Stern's distance from Sweeney's emphasis on politics was indicated by one of the few surprises at last summer's Democratic national convention in Boston. In an interview with the Washington Post, Stern said, ''I don't know if'' the movement to reform labor ''would survive with a Democratic president.'' Although Stern backtracked after the predictable furor broke, he had indicated how unimportant John Kerry was in his grand design.
Hoffa never has disguised his low opinion of Sweeney's grand design. When he became president in 1999, Hoffa opposed using the Teamsters as ''an ATM for the Democratic Party.'' Seven years later in this week's Chicago press conference, Hoffa said he objected to the AFL-CIO increasing ''money to throw at politicians.''
In his first year at the union's helm, Hoffa indicated he wanted to throw a little money at Republicans as well as Democrats. He visited the 2000 Republican convention in Philadelphia, and the Teamsters' tepid endorsement of Al Gore came late. Hoffa and George W. Bush exchanged official visits after the 2000 election, and the Teamsters vigorously supported the administration on drilling in ANWR.
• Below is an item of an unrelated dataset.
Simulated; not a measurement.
{"formula": "Y5Mn2C7", "space_group": "Cmmm", "property": "plasma frequency and Fermi velocity", "method": {"name": "r²SCAN", "program": "The DFT code and BoltzTraP2 26.3.1", "known_error": "In our tests on 28 metals, its plasma frequencies missed the measured ones by 13% in the median and were mostly too high, most of all in the magnets Fe and FeSn, at 1.7 and 2.6 times the measured."}, "notes": ["BoltzTraP2 interpolated the bands from 472 irreducible k-points. The sums over the Fermi surface are at 300 K, without spin–orbit coupling. The plasma frequency is Drude's, unscreened. All electrons are taken to have one mean free path λ, which isn't calculated. Correlations that make electrons heavier are left out.", "These are the figures of the magnetic order that is given, and can change much with that order.", "The remaining notes are on the crystal's structure and ground state.", "r²SCAN can give a metal moments that are too large, or that the real one lacks, and can choose the wrong order."], "values": {"plasma_frequency_eV": 1.48, "rms_fermi_velocity_1e5_m_per_s": 2.88, "resistivity_times_mean_free_path_1e-16_ohm_m2": 71.8, "lowest_plasma_frequency_eV": 0.79, "highest_plasma_frequency_eV": 2.27, "resistivity_times_mean_free_path_along_best_axis_1e-16_ohm_m2": 33.0, "resistivity_times_mean_free_path_along_worst_axis_1e-16_ohm_m2": 177}, "structure": {"cell": {"a": 7.86, "b": 14.459, "c": 3.496}, "sites": [["Y", "2a", 0, 0, 0], ["Y", "8q", 0.2073, 0.3669, 0.5], ["Mn", "4i", 0, 0.2104, 0], ["C", "2b", 0.5, 0, 0], ["C", "4e", 0.25, 0.25, 0], ["C", "4g", 0.3294, 0, 0], ["C", "4j", 0, 0.1256, 0.5]], "relaxed_in": "r²SCAN", "starting_structure": "a guess, made by putting other elements into a structure that a learned potential had relaxed, and scaling its cell"}, "ground_state": {"method": "r²SCAN", "program": "dft", "energy_above_hull_meV_per_atom": 61, "magnetic_order": "antiferromagnetic"}, "notes_on_the_results": {"notes": ["The plasma frequency is 2.27 eV along c, 0.88 along b and 0.79 along a, with a root mean square of 1.48. On their own k-mesh, these sums have 0.14 states per eV and atom at the Fermi level.", "The resistivity times λ is 33.0 × 10⁻¹⁶ Ω m² along c, 171 along b and 177 along a, with a harmonic mean of 71.8."]}, "run_times": {"this_property": ["r²SCAN single point with band energies, 5 runs (14 atoms, 448 k-points, spin-polarised): from 33 s (bands at 78 k-points) to 67 s (bands at 320 k-points) on 16 vCPUs (AMD EPYC), summing to 4.3 min.", "BoltzTraP2, band interpolation and Boltzmann transport, 3 runs (14 atoms, 10 bands): from 4 s (78 irreducible k-points) to 5 s (472 irreducible k-points) on 4 vCPUs (AMD EPYC), summing to 13 s.", "Together these used 69 vCPU-minutes."]}}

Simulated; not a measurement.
{"material": "amorphous SiO₂/largely crystalline HfO₂ with an oxide layer of 75% La and 25% B", "family": "dipole layers between amorphous silica and largely crystalline hafnia", "design": {"dopant": "B", "codopant": "La", "share": 75}, "added_cations_1e14_per_cm2": {"B": 1.81, "La": 5.44}, "method": "Learned potentials made this structure. NEP89 quenched the two films, and PET-MAD relaxed them, and then, with every mass set to 25 u, melted the middle of the stack at 5000 K, held it at 3200 K for 4.5 ps, cooled it to 1400 K in 9 ps and then to 100 K, and relaxed it. r²SCAN at 500 eV (PAW, Γ point, dipole correction) then relaxed it for up to 12 steps, towards 0.12 eV/Å. Atoms tagged 0 stayed where the potentials put them, and those tagged 2 moved as one body. The undoped stacks' and crystalline oxides' values were calculated beforehand in the DFT code, with the same PAW files. A threshold shift is the vacuum step of a blank, which is the same stack with a layer of HfO₂, less this stack's.", "check_against_measurements": "This method missed its check: for six elements, differences between mean shifts were 0.32 V off, where 0.25 was allowed and predicting no change gives 0.44. That supports a large change's direction, and not its size. The other quantities are unchecked.", "limits": "There is no silicon channel, gate metal or fixed charge, and the layer was put at the interface by hand. The potentials have no explicit long-range electrostatics. PET-MAD's energies favour large dipoles more than r²SCAN's do, so it probably exaggerates differences between layers. The slab's free faces can set its gap. The melt's height is fixed by an assumed volume for each oxide, which the added thickness mostly repeats.", "note": "This is one small glass. Its step scatters from glass to glass by 0.6 to 1.2 V, depending on the layer, so only the mean of many is a prediction. A state's shares are as the DFT code divides it among the atoms, and another division would give other shares.", "zero_of_the_shifts": "The blank only adds HfO₂ to HfO₂, which should shift nothing, yet its vacuum step lies 0.26 ± 0.05 V from that of the stack with no layer, for an unknown cause. So the zero of these shifts is unsure by about that much, and those from the blank were mostly more negative than the measured ones.", "threshold_shift_of_all_cells_V": {"mean": -0.609, "standard_error": 0.068, "cells": 127, "mean_from_the_stack_with_no_layer": -0.345}, "r2SCAN": {"vacuum_step_hafnia_less_silica_eV": -1.202, "slab_gap_eV": 4.288, "highest_filled_state_shares": {"O": 0.94, "Si": 0.02, "Hf": 0.01, "La": 0.04, "B": 0.0}, "lowest_empty_state_shares": {"O": 0.44, "Si": 0.0, "Hf": 0.4, "La": 0.15, "B": 0.0}, "threshold_shift_V": -0.726, "largest_force_left_eV_per_angstrom": 0.592, "dopants": {"B": {"effective_coordination_number": 2.88, "oxygen_bond_angstrom": 1.381, "share_of_its_oxygens_on_Si": 0.17, "share_of_its_oxygens_on_Hf": 0.5}, "La": {"effective_coordination_number": 5.35, "oxygen_bond_angstrom": 2.428, "share_of_its_oxygens_on_Si": 0.46, "share_of_its_oxygens_on_Hf": 0.5}}, "Si_O_Si_bridges": 42, "oxygens_on_one_Si": 12, "O_O_bonds": 0}, "structure_from_the_learned_potentials": {"cell_angstrom": [10.5, 10.5, 29.0], "elements": "O O O O Si O O Si Si Si O O Si O O O O Si Si O O O O O Si Si O Si O O O O O Si Si Si O Si Si Si Si O O O O O O Si O O O O O O O O O O Si Si Si O O Si O O Si O O O Si O O O O O Hf O O Hf O O O O Hf O O O O O O O Hf O Hf O Hf O O Hf O O Hf Hf Hf Hf O Hf Hf O O Hf O O Hf O O O O O O Hf Hf O Hf O O O O O Hf Hf Hf O O Hf O Hf O O Hf O O O O O O La La B O O O O O La O O O O La La B La", "tags": "10110100000110001001000101100101011111111000110110010101111011101001000121111222212212211111221112221112111221121212212121112112121222221221122211111111111111111111", "positions_angstrom": [[2.448, 6.585, 10.317], [8.428, 9.501, 7.319], [1.196, 2.47, 9.529], [0.008, 5.704, 10.459], [6.46, 1.243, 5.843], [0.678, 2.578, 17.836], [7.334, 5.438, 5.56], [0.918, 10.482, 6.357], [5.293, 10.36, 8.087], [8.407, 6.592, 6.018], [3.147, 2.494, 5.926], [10.138, 7.193, 12.782], [7.48, 8.095, 11.123], [2.041, 4.934, 5.896], [6.105, 4.55, 7.809], [6.341, 0.931, 7.435], [4.898, 10.313, 9.677], [0.314, 2.493, 8.17], [7.405, 8.448, 8.015], [2.217, 9.894, 9.847], [0.814, 1.424, 7.079], [8.409, 8.034, 5.188], [5.873, 8.886, 7.626], [4.687, 5.261, 9.999], [0.693, 5.272, 6.764], [3.548, 10.425, 10.632], [5.634, 1.561, 12.041], [3.574, 0.929, 5.971], [9.287, 2.164, 8.563], [5.455, 2.811, 9.642], [3.861, 0.274, 7.447], [3.257, 1.529, 10.828], [2.281, 0.068, 5.459], [0.785, 9.544, 9.186], [1.971, 9.328, 16.685], [9.548, 6.024, 11.738], [6.087, 8.286, 11.826], [1.012, 6.608, 9.559], [9.101, 1.301, 9.93], [9.27, 8.54, 13.22], [1.985, 2.544, 10.942], [7.872, 6.982, 7.51], [10.147, 10.115, 5.408], [5.003, 0.852, 5.173], [8.58, 9.127, 11.862], [0.364, 8.075, 9.685], [0.218, 3.897, 7.428], [6.441, 2.197, 10.796], [1.576, 2.28, 12.502], [9.927, 5.966, 5.993], [1.153, 6.205, 7.991], [3.713, 5.797, 12.542], [7.592, 0.254, 5.182], [2.261, 0.312, 16.164], [3.555, 4.084, 7.936], [7.5, 1.093, 10.165], [2.672, 4.008, 10.989], [7.343, 3.367, 11.513], [8.778, 3.117, 12.278], [6.264, 4.364, 6.178], [3.418, 5.458, 11.006], [10.099, 0.028, 9.718], [8.117, 6.593, 11.262], [4.898, 4.13, 8.85], [9.61, 2.178, 11.202], [6.743, 2.852, 5.728], [3.355, 4.049, 6.311], [9.43, 4.605, 12.487], [0.94, 9.397, 7.561], [4.732, 4.597, 5.622], [8.635, 9.6, 5.71], [7.548, 8.535, 9.586], [4.534, 9.467, 22.012], [0.678, 7.798, 19.861], [3.092, 0.726, 20.129], [5.654, 5.959, 18.028], [9.66, 4.277, 18.449], [7.303, 0.721, 23.772], [2.006, 9.465, 21.806], [0.763, 2.467, 23.394], [7.303, 7.723, 23.783], [0.363, 5.962, 18.142], [7.303, 4.216, 23.778], [4.86, 4.221, 23.82], [8.723, 9.618, 15.832], [4.86, 7.715, 23.823], [4.539, 2.469, 22.007], [5.856, 8.839, 17.808], [5.67, 2.735, 17.925], [8.348, 5.89, 18.195], [3.212, 4.109, 20.15], [4.642, 1.207, 14.668], [6.008, 2.468, 23.4], [9.782, 9.467, 22.015], [4.496, 4.258, 18.533], [8.842, 2.362, 13.679], [6.931, 2.372, 19.635], [4.861, 0.72, 23.823], [7.254, 5.976, 21.823], [6.007, 9.467, 23.404], [6.901, 10.249, 15.685], [3.178, 5.956, 18.295], [9.634, 0.841, 18.396], [0.758, 5.968, 23.396], [1.902, 2.414, 19.715], [1.868, 9.494, 19.696], [5.948, 0.604, 19.369], [3.42, 7.717, 22.291], [6.003, 5.968, 23.404], [8.445, 4.297, 20.162], [0.672, 4.146, 19.868], [8.667, 7.719, 22.305], [2.092, 8.171, 15.601], [7.253, 9.469, 21.818], [7.057, 5.933, 19.741], [4.537, 5.97, 22.004], [10.116, 4.221, 23.825], [8.536, 9.62, 18.16], [2.056, 7.721, 23.77], [5.873, 7.674, 20.062], [9.783, 5.971, 22.01], [1.715, 5.97, 19.692], [7.024, 9.444, 19.615], [5.889, 4.216, 19.987], [3.423, 4.219, 22.288], [3.121, 9.15, 17.969], [2.968, 2.836, 17.887], [2.01, 2.47, 21.806], [8.426, 7.702, 20.055], [2.057, 4.214, 23.763], [4.463, 7.605, 18.625], [3.425, 0.718, 22.289], [8.671, 4.22, 22.303], [10.116, 0.719, 23.823], [9.786, 2.471, 22.011], [0.762, 9.465, 23.396], [3.168, 7.791, 20.19], [8.674, 0.719, 22.3], [2.056, 0.716, 23.76], [1.881, 3.083, 15.726], [9.666, 7.614, 18.374], [2.007, 5.974, 21.81], [10.114, 7.716, 23.827], [7.259, 2.473, 21.817], [9.682, 0.775, 16.373], [8.372, 0.698, 20.16], [8.914, 7.752, 16.495], [6.049, 10.012, 13.373], [4.9, 0.597, 16.945], [1.842, 2.831, 17.023], [7.295, 4.91, 15.194], [10.044, 9.668, 14.105], [3.701, 9.75, 12.091], [7.969, 8.287, 14.177], [5.0, 8.201, 14.658], [6.636, 7.13, 15.866], [8.497, 2.499, 18.34], [9.406, 4.055, 16.276], [0.647, 9.264, 17.736], [0.638, 0.7, 19.708], [3.138, 7.887, 13.527], [0.37, 1.662, 14.568], [8.356, 4.442, 15.688], [3.96, 2.627, 13.302]]}, "structure_after_r2SCAN": {"cell_angstrom": [10.5, 10.5, 29.0], "elements": "O O O O Si O O Si Si Si O O Si O O O O Si Si O O O O O Si Si O Si O O O O O Si Si Si O Si Si Si Si O O O O O O Si O O O O O O O O O O Si Si Si O O Si O O Si O O O Si O O O O O Hf O O Hf O O O O Hf O O O O O O O Hf O Hf O Hf O O Hf O O Hf Hf Hf Hf O Hf Hf O O Hf O O Hf O O O O O O Hf Hf O Hf O O O O O Hf Hf Hf O O Hf O Hf O O Hf O O O O O O La La B O O O O O La O O O O La La B La", "tags": "10110100000110001001000101100101011111111000110110010101111011101001000121111222212212211111221112221112111221121212212121112112121222221221122211111111111111111111", "positions_angstrom": [[2.45, 6.55, 10.385], [8.428, 9.501, 7.319], [1.156, 2.389, 9.539], [-0.011, 5.631, 10.297], [6.46, 1.243, 5.843], [0.996, 2.217, 17.298], [7.334, 5.438, 5.56], [0.918, 10.482, 6.357], [5.293, 10.36, 8.087], [8.407, 6.592, 6.018], [3.147, 2.494, 5.926], [10.168, 7.17, 12.525], [7.374, 7.972, 11.055], [2.041, 4.934, 5.896], [6.105, 4.55, 7.809], [6.341, 0.931, 7.435], [4.913, 10.298, 9.674], [0.314, 2.493, 8.17], [7.405, 8.448, 8.015], [2.224, 9.89, 9.827], [0.814, 1.424, 7.079], [8.409, 8.034, 5.188], [5.873, 8.886, 7.626], [4.714, 5.28, 9.972], [0.693, 5.272, 6.764], [3.559, 10.397, 10.616], [5.688, 1.511, 11.997], [3.574, 0.929, 5.971], [9.287, 2.164, 8.563], [5.411, 2.785, 9.613], [3.861, 0.274, 7.447], [3.281, 1.495, 10.814], [2.281, 0.068, 5.459], [0.792, 9.53, 9.183], [2.053, 9.073, 16.343], [9.542, 5.99, 11.554], [5.974, 8.067, 11.761], [1.047, 6.595, 9.548], [9.076, 1.254, 9.902], [9.284, 8.476, 12.991], [2.007, 2.496, 10.906], [7.872, 6.982, 7.51], [10.147, 10.115, 5.408], [5.003, 0.852, 5.173], [8.443, 9.074, 11.737], [0.405, 8.06, 9.703], [0.218, 3.897, 7.428], [6.42, 2.156, 10.729], [1.548, 2.263, 12.439], [9.927, 5.966, 5.993], [1.153, 6.205, 7.991], [3.786, 5.528, 12.518], [7.592, 0.254, 5.182], [2.315, 0.065, 15.844], [3.555, 4.084, 7.936], [7.47, 1.068, 10.071], [2.655, 3.963, 10.825], [7.321, 3.372, 11.392], [8.724, 3.164, 12.172], [6.264, 4.364, 6.178], [3.433, 5.364, 10.969], [10.083, -0.008, 9.708], [8.075, 6.497, 11.133], [4.898, 4.13, 8.85], [9.508, 2.023, 11.302], [6.743, 2.852, 5.728], [3.355, 4.049, 6.311], [9.46, 4.588, 12.337], [0.94, 9.397, 7.561], [4.732, 4.597, 5.622], [8.635, 9.6, 5.71], [7.485, 8.52, 9.569], [4.744, 9.074, 21.586], [0.889, 7.384, 19.425], [3.326, 0.329, 19.684], [5.866, 5.591, 17.611], [9.831, 3.888, 17.87], [7.513, 0.328, 23.346], [2.215, 9.072, 21.38], [0.973, 2.075, 22.968], [7.513, 7.33, 23.358], [0.56, 5.578, 17.673], [7.513, 3.823, 23.352], [5.07, 3.828, 23.395], [8.735, 9.347, 15.6], [5.07, 7.322, 23.397], [4.748, 2.077, 21.581], [6.055, 8.545, 17.501], [5.957, 2.409, 17.566], [8.531, 5.513, 17.718], [3.406, 3.732, 19.738], [4.734, 0.99, 14.529], [6.218, 2.075, 22.975], [9.992, 9.074, 21.589], [4.739, 3.898, 18.159], [8.754, 2.635, 13.734], [7.186, 2.044, 19.24], [5.071, 0.327, 23.397], [7.464, 5.583, 21.397], [6.217, 9.074, 22.978], [7.008, 10.19, 15.438], [3.38, 5.562, 17.873], [9.851, 0.394, 18.107], [0.968, 5.575, 22.971], [2.12, 2.037, 19.293], [2.073, 9.107, 19.301], [6.178, 0.276, 19.061], [3.63, 7.325, 21.866], [6.212, 5.576, 22.978], [8.646, 3.924, 19.698], [0.859, 3.729, 19.351], [8.877, 7.326, 21.88], [2.034, 7.931, 15.254], [7.463, 9.076, 21.393], [7.273, 5.559, 19.319], [4.747, 5.577, 21.578], [10.325, 3.829, 23.399], [8.697, 9.229, 17.806], [2.266, 7.328, 23.344], [6.049, 7.262, 19.658], [9.993, 5.578, 21.585], [1.901, 5.552, 19.24], [7.179, 9.058, 19.233], [6.082, 3.871, 19.632], [3.633, 3.826, 21.863], [3.265, 8.786, 17.531], [3.294, 2.411, 17.5], [2.22, 2.077, 21.38], [8.62, 7.295, 19.636], [2.266, 3.822, 23.337], [4.665, 7.246, 18.182], [3.635, 0.325, 21.863], [8.881, 3.827, 21.878], [10.326, 0.326, 23.398], [9.996, 2.079, 21.585], [0.972, 9.072, 22.97], [3.387, 7.428, 19.753], [8.883, 0.326, 21.875], [2.266, 0.323, 23.334], [2.334, 2.806, 15.319], [9.86, 7.206, 17.957], [2.217, 5.581, 21.384], [10.324, 7.323, 23.402], [7.468, 2.081, 21.391], [9.787, 0.437, 16.1], [8.593, 0.3, 19.78], [9.127, 7.427, 16.105], [6.07, 9.897, 13.254], [5.046, 0.276, 16.745], [2.204, 2.471, 16.612], [7.419, 4.348, 14.844], [10.028, 9.617, 13.846], [3.723, 9.701, 12.055], [8.022, 8.102, 13.964], [5.153, 7.852, 14.619], [6.972, 6.496, 15.46], [8.777, 2.088, 17.981], [9.54, 3.488, 15.746], [0.785, 9.025, 17.459], [0.869, 0.369, 19.386], [3.348, 7.666, 13.375], [0.477, 1.506, 14.513], [8.508, 3.557, 14.864], [3.964, 2.551, 13.346]]}, "run_times": ["melt and quench of 2 cells with the learned potential PET-MAD, 64 runs (164 atoms): 2,073 to 5,187 s each on 4 vCPUs (AMD EPYC, Intel Xeon).", "r²SCAN relaxation, 127 runs (164 atoms): 141 to 1,256 s each on 16 vCPUs (AMD EPYC, Intel Xeon).", "HSE06 single point, 4 runs (164 atoms): 614 to 1,033 s each on 16 vCPUs (Intel Xeon)."]}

But one disappointment after another followed for Hoffa in dealing with Bush. The Teamsters faced opposition from the administration on the Mexican long-distance truck question and on tougher union reporting requirements. Worst of all, government oversight of the Teamsters under a consent decree was not lifted.
The gap between the Teamsters and the Democrats has not brought the union closer to the Republicans. ''The bridge between us and the White House is gone,'' one Teamsters political operative told me, ''and it never will be rebuilt.'' That condition was underlined recently when, according to Teamsters sources, Republican House Workforce Committee Chairman John Boehner said he could not help on pension portability desired by the unions because the White House was opposed.
Hoffa, Stern and other labor leaders who are about to leave the AFL-CIO are still Democrats, but they doubt that sinking members' dues into the bottomless pit of political expenditures answers their problems. That may be the beginning of wisdom.